**Task objective:** Set down a precise copy of the whole listing.

**Data section:**
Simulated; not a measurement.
{"formula": "SrMg2Bi2", "space_group": "I4/mmm", "property": "electric field gradients and quadrupole couplings", "method": {"name": "r²SCAN+rVV10", "program": "dft", "known_error": "In our tests on 74 crystals, 83 quadrupole couplings of various elements lay typically 10% from the measured ones, and within 25% four times in five, though small ones can be far off."}, "notes": ["The gradients are for atoms at rest. Vzz is the tensor's principal value of largest size. A coupling is the size of eQVzz/h, for the isotope's tabulated quadrupole moment Q (Stone, IAEA, INDC(NDS)-0833, 2021, and for Bi arXiv:2503.19488). The gradients are calculated with harder PAW data than usual, which can change the gradients at elements other than Bi by about a tenth.", "Spin–orbit coupling is left out, which can move the gradients at and beside Bi. In our tests it moved some heavy elements' by next to nothing, and Bi's in Bi₂Se₃ by over half.", "The remaining notes are on the crystal's structure and ground state.", "The ground state's two gaps alone don't show whether spin–orbit coupling has inverted the bands.", "Without spin–orbit coupling, the gap in r²SCAN+rVV10 of a compound of Pb, Bi or Po can be far wider than the real one, as it is in PbTe and Bi₂Te₃.", "With spin–orbit coupling a gap in r²SCAN+rVV10 is usually too narrow, unless the bands are inverted, so it needn't be nearer the real one than the gap without."], "structure": {"cell": {"a": 4.539, "c": 14.862}, "sites": [["Sr", "2a", 0, 0, 0], ["Mg", "4d", 0, 0.5, 0.25], ["Bi", "4e", 0, 0, 0.3759]], "relaxed_in": "r²SCAN+rVV10", "starting_structure": "a calculated one from the Open Quantum Materials Database"}, "values": {"sites": {"Sr": {"Vzz_1e21_V_per_m2": 0.72, "asymmetry": 0.0, "isotope": "87Sr", "quadrupole_coupling_size_MHz": 5.32, "highest_NQR_line_MHz": 0.887}, "Mg": {"Vzz_1e21_V_per_m2": 0.34, "asymmetry": 0.0, "isotope": "25Mg", "quadrupole_coupling_size_MHz": 1.62, "highest_NQR_line_MHz": 0.487}, "Bi": {"Vzz_1e21_V_per_m2": 17.5, "asymmetry": 0.0, "Vzz_axis": "along c", "isotope": "209Bi", "quadrupole_coupling_size_MHz": 178, "highest_NQR_line_MHz": 29.7}}}, "ground_state": {"method": "r²SCAN+rVV10", "program": "dft", "energy_above_hull_meV_per_atom": 95, "magnetic_order": "none"}, "notes_on_the_results": {"notes": ["By Löwdin's projections, Bi's p orbital along the axis of Vzz holds 1.47 electrons, and the two across it 1.52 each on average. These counts move charge from anions to cations, so they compare only between sites with like neighbours, and to about 0.03 electron. In our tests an imbalance of under 0.2 electron followed the gradient poorly.", "The remaining notes are on the crystal's structure and ground state.", "The crystal lies 95 meV per atom above another structure of this formula, one from the Materials Project in space group P-3m1."]}, "run_times": {"this_property": ["r²SCAN+rVV10 single point with electric field gradients (5 atoms, 243 k-points, 800 eV cutoff): 14 s on 4 vCPUs (AMD EPYC).", "r²SCAN+rVV10 single point (5 atoms, 243 k-points): 9 s on 4 vCPUs (AMD EPYC).", "Together these used 92 vCPU-seconds."]}}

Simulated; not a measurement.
{"formula": "LaMoO4F", "space_group": "C2/m", "property": "refractive index and optical absorption", "method": {"name": "r²SCAN by independent particles, moved to HSE06's gap, without excitons, local fields, phonons or spin–orbit coupling", "program": "dft", "known_error": "In our tests on 54 crystals with direct gaps over 1.2 eV, it missed the refractive index measured below the gap by 3% on average, while Abbe numbers were about a quarter too high, and absorption near the edge was often only half the measured."}, "notes": ["r²SCAN misplaces the f levels of La, so the transitions from or to them are unreliable.", "The onsets share the error of HSE06's gap. In our tests on 35 oxides of early transition metals to which it gave over 4 eV, HSE06's gap was always wider than the measured one, mostly an edge of absorption, by 1.0 eV on average.", "Coordinates of k are in the reciprocal axes of the conventional cell.", "The remaining notes are on the crystal's structure and ground state.", "In a wide-gap oxide of Ti, V, Nb, Ta, Mo or W, the gap in r²SCAN is typically 0 to 15% below the measured edge of absorption, by our tests."], "caution": "The crystal's structure or ground state is in some doubt; see the notes after the results.", "values": {"refractive_index_at_long_wavelengths": 1.81, "electronic_permittivity": 3.26, "refractive_index_at_589_nm": 1.84, "refractive_index_at_589_nm_by_polarisation": {"along b": 1.79, "perpendicular to the bc plane": 1.85, "along c": 1.88}, "birefringence_at_long_wavelengths": 0.077, "birefringence_at_589_nm": 0.083, "abbe_number": 32, "onset_of_direct_absorption_at_1_per_μm_eV": 5.57, "onset_above_band_gap_eV": 0.25, "onset_of_direct_absorption_at_10_per_μm_eV": 5.82, "direct_absorption_at_589_nm_per_μm": 0, "efficiency_of_an_ideal_solar_cell_0.5_μm_thick_by_direct_absorption_percent": 0.0}, "structure": {"cell": {"a": 9.981, "b": 7.666, "c": 7.152, "beta": 107.79}, "sites": [["La", "4i", 0.2054, 0, 0.11], ["Mo", "4i", 0.3502, 0, 0.7251], ["F", "4i", 0.0127, 0, 0.8248], ["O", "4i", 0.268, 0, 0.4719], ["O", "4i", 0.467, 0, 0.2238], ["O", "8j", 0.2036, 0.3195, 0.1574]], "relaxed_in": "r²SCAN", "starting_structure": "a guess, made by putting other elements into a known structure and scaling its cell"}, "ground_state": {"method": "r²SCAN", "program": "dft", "energy_above_hull_meV_per_atom": 29, "magnetic_order": "none"}, "notes_on_the_results": {"notes": ["Every transition is moved up by 1.09 eV, which makes the least direct gap 5.41 eV, as in HSE06. The band gap in HSE06 is 5.32 eV, and without phonons nothing is absorbed between the two.", "The transition across r²SCAN's least direct gap, at the zone-boundary point k = (0, 0, 0.5), is forbidden or nearly so: its Kane energy 2|p|²/m is under 0.01 eV. The first transition at that point whose mean Kane energy is 1 eV or more lies 0.36 eV higher.", "Some polarisation reaches 1 per μm at 5.45 eV, and at 5.69 eV all of them do, a spread of 0.24 eV. The first polarisation lies along b and the last at 17° from c, 90° apart.", "Up to 12 eV, the mean ε₂, smoothed by 0.1 eV, has peaks of 5.5 at 6.3 eV and 4.5 at 9.2 eV.", "The remaining notes are on the crystal's structure and ground state.", "The crystal's relaxation moved far from the starting structure.", "Another structure of this formula, one built by analogy with a form of SmMoO₄F, in space group P2_1/c, lies 19 meV per atom below the crystal."]}, "run_times": {"this_property": ["HSE06 single point with band energies (14 atoms, 3×3×3 k-mesh, bands at 6 k-points): 15 s on 16 vCPUs (AMD EPYC).", "r²SCAN single point with independent-particle optics (14 atoms, 75 k-points, 142 bands, k·p interpolation between the k-points): 90 s on 4 vCPUs (Intel Xeon).", "r²SCAN single point with independent-particle optics (14 atoms, 75 k-points, 1 k-point for the optics, 62 empty bands): 29 s on 4 vCPUs (Intel Xeon).", "Together these used 12 vCPU-minutes."]}}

**Answer section:**
Simulated; not a measurement.
{"formula": "SrMg2Bi2", "space_group": "I4/mmm", "property": "electric field gradients and quadrupole couplings", "method": {"name": "r²SCAN+rVV10", "program": "dft", "known_error": "In our tests on 74 crystals, 83 quadrupole couplings of various elements lay typically 10% from the measured ones, and within 25% four times in five, though small ones can be far off."}, "notes": ["The gradients are for atoms at rest. Vzz is the tensor's principal value of largest size. A coupling is the size of eQVzz/h, for the isotope's tabulated quadrupole moment Q (Stone, IAEA, INDC(NDS)-0833, 2021, and for Bi arXiv:2503.19488). The gradients are calculated with harder PAW data than usual, which can change the gradients at elements other than Bi by about a tenth.", "Spin–orbit coupling is left out, which can move the gradients at and beside Bi. In our tests it moved some heavy elements' by next to nothing, and Bi's in Bi₂Se₃ by over half.", "The remaining notes are on the crystal's structure and ground state.", "The ground state's two gaps alone don't show whether spin–orbit coupling has inverted the bands.", "Without spin–orbit coupling, the gap in r²SCAN+rVV10 of a compound of Pb, Bi or Po can be far wider than the real one, as it is in PbTe and Bi₂Te₃.", "With spin–orbit coupling a gap in r²SCAN+rVV10 is usually too narrow, unless the bands are inverted, so it needn't be nearer the real one than the gap without."], "structure": {"cell": {"a": 4.539, "c": 14.862}, "sites": [["Sr", "2a", 0, 0, 0], ["Mg", "4d", 0, 0.5, 0.25], ["Bi", "4e", 0, 0, 0.3759]], "relaxed_in": "r²SCAN+rVV10", "starting_structure": "a calculated one from the Open Quantum Materials Database"}, "values": {"sites": {"Sr": {"Vzz_1e21_V_per_m2": 0.72, "asymmetry": 0.0, "isotope": "87Sr", "quadrupole_coupling_size_MHz": 5.32, "highest_NQR_line_MHz": 0.887}, "Mg": {"Vzz_1e21_V_per_m2": 0.34, "asymmetry": 0.0, "isotope": "25Mg", "quadrupole_coupling_size_MHz": 1.62, "highest_NQR_line_MHz": 0.487}, "Bi": {"Vzz_1e21_V_per_m2": 17.5, "asymmetry": 0.0, "Vzz_axis": "along c", "isotope": "209Bi", "quadrupole_coupling_size_MHz": 178, "highest_NQR_line_MHz": 29.7}}}, "ground_state": {"method": "r²SCAN+rVV10", "program": "dft", "energy_above_hull_meV_per_atom": 95, "magnetic_order": "none"}, "notes_on_the_results": {"notes": ["By Löwdin's projections, Bi's p orbital along the axis of Vzz holds 1.47 electrons, and the two across it 1.52 each on average. These counts move charge from anions to cations, so they compare only between sites with like neighbours, and to about 0.03 electron. In our tests an imbalance of under 0.2 electron followed the gradient poorly.", "The remaining notes are on the crystal's structure and ground state.", "The crystal lies 95 meV per atom above another structure of this formula, one from the Materials Project in space group P-3m1."]}, "run_times": {"this_property": ["r²SCAN+rVV10 single point with electric field gradients (5 atoms, 243 k-points, 800 eV cutoff): 14 s on 4 vCPUs (AMD EPYC).", "r²SCAN+rVV10 single point (5 atoms, 243 k-points): 9 s on 4 vCPUs (AMD EPYC).", "Together these used 92 vCPU-seconds."]}}

Simulated; not a measurement.
{"formula": "LaMoO4F", "space_group": "C2/m", "property": "refractive index and optical absorption", "method": {"name": "r²SCAN by independent particles, moved to HSE06's gap, without excitons, local fields, phonons or spin–orbit coupling", "program": "dft", "known_error": "In our tests on 54 crystals with direct gaps over 1.2 eV, it missed the refractive index measured below the gap by 3% on average, while Abbe numbers were about a quarter too high, and absorption near the edge was often only half the measured."}, "notes": ["r²SCAN misplaces the f levels of La, so the transitions from or to them are unreliable.", "The onsets share the error of HSE06's gap. In our tests on 35 oxides of early transition metals to which it gave over 4 eV, HSE06's gap was always wider than the measured one, mostly an edge of absorption, by 1.0 eV on average.", "Coordinates of k are in the reciprocal axes of the conventional cell.", "The remaining notes are on the crystal's structure and ground state.", "In a wide-gap oxide of Ti, V, Nb, Ta, Mo or W, the gap in r²SCAN is typically 0 to 15% below the measured edge of absorption, by our tests."], "caution": "The crystal's structure or ground state is in some doubt; see the notes after the results.", "values": {"refractive_index_at_long_wavelengths": 1.81, "electronic_permittivity": 3.26, "refractive_index_at_589_nm": 1.84, "refractive_index_at_589_nm_by_polarisation": {"along b": 1.79, "perpendicular to the bc plane": 1.85, "along c": 1.88}, "birefringence_at_long_wavelengths": 0.077, "birefringence_at_589_nm": 0.083, "abbe_number": 32, "onset_of_direct_absorption_at_1_per_μm_eV": 5.57, "onset_above_band_gap_eV": 0.25, "onset_of_direct_absorption_at_10_per_μm_eV": 5.82, "direct_absorption_at_589_nm_per_μm": 0, "efficiency_of_an_ideal_solar_cell_0.5_μm_thick_by_direct_absorption_percent": 0.0}, "structure": {"cell": {"a": 9.981, "b": 7.666, "c": 7.152, "beta": 107.79}, "sites": [["La", "4i", 0.2054, 0, 0.11], ["Mo", "4i", 0.3502, 0, 0.7251], ["F", "4i", 0.0127, 0, 0.8248], ["O", "4i", 0.268, 0, 0.4719], ["O", "4i", 0.467, 0, 0.2238], ["O", "8j", 0.2036, 0.3195, 0.1574]], "relaxed_in": "r²SCAN", "starting_structure": "a guess, made by putting other elements into a known structure and scaling its cell"}, "ground_state": {"method": "r²SCAN", "program": "dft", "energy_above_hull_meV_per_atom": 29, "magnetic_order": "none"}, "notes_on_the_results": {"notes": ["Every transition is moved up by 1.09 eV, which makes the least direct gap 5.41 eV, as in HSE06. The band gap in HSE06 is 5.32 eV, and without phonons nothing is absorbed between the two.", "The transition across r²SCAN's least direct gap, at the zone-boundary point k = (0, 0, 0.5), is forbidden or nearly so: its Kane energy 2|p|²/m is under 0.01 eV. The first transition at that point whose mean Kane energy is 1 eV or more lies 0.36 eV higher.", "Some polarisation reaches 1 per μm at 5.45 eV, and at 5.69 eV all of them do, a spread of 0.24 eV. The first polarisation lies along b and the last at 17° from c, 90° apart.", "Up to 12 eV, the mean ε₂, smoothed by 0.1 eV, has peaks of 5.5 at 6.3 eV and 4.5 at 9.2 eV.", "The remaining notes are on the crystal's structure and ground state.", "The crystal's relaxation moved far from the starting structure.", "Another structure of this formula, one built by analogy with a form of SmMoO₄F, in space group P2_1/c, lies 19 meV per atom below the crystal."]}, "run_times": {"this_property": ["HSE06 single point with band energies (14 atoms, 3×3×3 k-mesh, bands at 6 k-points): 15 s on 16 vCPUs (AMD EPYC).", "r²SCAN single point with independent-particle optics (14 atoms, 75 k-points, 142 bands, k·p interpolation between the k-points): 90 s on 4 vCPUs (Intel Xeon).", "r²SCAN single point with independent-particle optics (14 atoms, 75 k-points, 1 k-point for the optics, 62 empty bands): 29 s on 4 vCPUs (Intel Xeon).", "Together these used 12 vCPU-minutes."]}}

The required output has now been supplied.